Are we in any different position, today? History now bends around us, and the shape it ultimately takes will be our own.

The really tragic thing about tragedies is that the choices they present invariably lead to tragic consequences, regardless. All Hamlet’s choices are bad. After all, he could simply go along with the crime, become complicit in the public deception, continue his comfortable life in the royal court, most likely win the hand of his beloved Ophelia and in due time ascend to the throne. And all he need do to have all of this — wealth, power, privilege and the hand of his beloved — is to live a lie. This he will not do. The other option is, as we soon observe in the play, one hell of a bloody mess. Perhaps other courses of action are conceivable: maybe the prince could flee the kingdom, go into hiding, or live under an assumed identity. But what would these say about Hamlet’s sense of duty to crown and country? Such options aren’t even considered. Including them nonetheless, these are the main categories of response: stand and take it, stand and fight, or try to run away. Basically, all of his options are tragic.

Well, my friends, sorry to tell you, but it’s Hamlet time for all of us.

Consequently, “whether ’tis nobler” should be the question on everyone’s mind.

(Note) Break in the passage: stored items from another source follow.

- orthorhombic InHf6N4 in Cmcm, No. 63, neutral N vacancy, N-rich limit: ML-DFT-r2SCAN E_form 3.39 eV
- amorphous Co0.93H0.07 (2.277 g/cc): ML-r2SCAN+rVV10 (remark: a learned potential made the glass) modulus of elasticity 178 GPa
- film of Ti(10-10) [P6_3/mmc] on Ta3N5(110) [Cmcm]: ML-r2SCAN+rVV10 (remark: this method failed a lab check) separation work 4.07 J/m^2
- tetragonal Sr6N2Po3 in I4_1/amd, No. 141: ML-r2SCAN+rVV10 CBM effective mass 0.35 m_e
- amorphous Si55Y34B11 oxide: ML-r2SCAN+rVV10 (remark: a learned potential made the glass) modulus of elasticity 79 GPa
- LiScGe2O6 pyroxene: ML-DFT-r2SCAN predicted band-gap energy 4.50 eV
- interface between crystalline Zr3AlC4 and amorphous Al2O3: ML-DFT-r2SCAN (remark: a learned potential made the glass) ideal work of separation with unrelaxed surfaces 2.93 J/m^2
- interface of Ga0.6875In0.3125As with Al0.4375In0.5625As, pseudomorphic on AlP0.25Sb0.75(110): ML-HSE06 + spin-orbit coupling (remark: this method failed a lab check) conduction-band offset (In0.5625Al0.4375As minus In0.3125Ga0.6875As) 0.51 eV
- amorphous As39Te51Se10: ML-DFT-HSE06 (remark: a learned potential made the glass) predicted E_gap (excl. tail states) 1.42 eV
- amorphous As15Sb5Ge9S71: an ML model of a learned potential mass density (ρ) 2.73 g/cc
- Pa2Sn4O9 in C2/m, temperature: 300: ML-DFT-r2SCAN average lattice thermal conductivity κL at 300 K without isotope scattering (Boltzmann transport equation, r2SCAN) 2.72 W/mK
- polar orthorhombic hafnia-structured ZrO2(210) covered by Bi(0001): ML-r2SCAN+rVV10 (remark: this method failed a lab check) ideal work of separation (W_sep) 0.48 J/m^2
- amorphous In0.51P0.3La0.19O1.8: ML-r2SCAN+rVV10 (remark: a learned potential made the glass) modulus of elasticity 78 GPa
- film of Nb3Au(100) [Pm-3n] on TiAl(101) [P4/mmm]: ML-r2SCAN+rVV10 (remark: this method failed a lab check) separation work 3.90 J/m^2
- orthorhombic beryllium orthovanadate in Cmc2_1, No. 36: ML-r2SCAN+U (remark: without LO-TO splitting) maximum zone-center phonon frequency (no LO-TO splitting) 1036 cm-1
- TbLuZn2O5 in P1: ML-r2SCAN and r2SCAN+rVV10 high-frequency relative permittivity 4.15
- cubic Rh3PdGe2 in Fm-3m, No. 225: ML-DFT-r2SCAN bulk resistivity at room temperature 14.1 μΩ cm
- tetragonal CsBiOF4 in P4_2/m, No. 84: ML-DFT-r2SCAN CBM effective mass 1.00 m_e
- orthorhombic Ho3In5(101) surface in Cmcm, No. 63: ML-DFT-r2SCAN E_vac − EF 3.93 eV
- Cmcm ScGe2(010) on Cc Cu2GeSe3(010): ML-r2SCAN+rVV10 with HSE06 band edges (remark: this method failed a lab check) Schottky barrier to the conduction band -0.10 eV
- K3SbSe3S in R3c: ML-DFT-r2SCAN high-frequency relative permittivity 4.15
- monoclinic Rb2WS2F4 in C2, No. 5: ML-DFT-HSE06 predicted band-gap energy 3.33 eV
- stack of two HfTe2 monolayers: ML-r2SCAN+rVV10 (remark: this method failed a lab check) interfacial work of separation 0.310 J/m^2
- triclinic MgSi3Ag6Hg4S14 in P1, No. 1, S vacancy: ML-DFT-HSE06 (remark: further charges may be stable) (0/-) defect level above the top of the valence band 1.71 eV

Stand and take it, stand for something better, or try to hide or run away. None of these will be easy going forward. Some, regrettably, may skip over both Hamlet’s ferocious introspection and testing of his own knowledge, and, fortified with unearned certainty, compound the crimes of state with miserable ones of their own. This is far from noble. Most of us, unlike Hamlet, will dismiss any bearers of unwanted intelligence, dress ourselves in whatever brand of sponsored deception suits our styles, and hold to such comforts as can yet be found in life. This is understandable: It’s easier. Once one starts to grasp the scale and scope of the criminality and deceit that brought the nation to this pass, it’s really too much. And I mean that literally: it is too much. Look at Hamlet: he goes a bit nuts. But while the risks to our minds are real, there may be greater dangers ahead. Faced with this presentiment, nearly all will choose to retreat into various forms of refuge, seeking distractions, groupthink, phony affiliations, addictions, or a pitiful kind of hope predicated on ignorance of facts and shortness of memory. Whatever assuages our distress or banishes the spirits that come bearing unwelcome truths will be called upon.

Be forewarned, however: my re-reading of Hamlet was intended to be such a distraction, and look where I landed. The escape I sought in the 400-year-old text turned into a visitation that brought me face to face with present circumstances, and now it haunts me.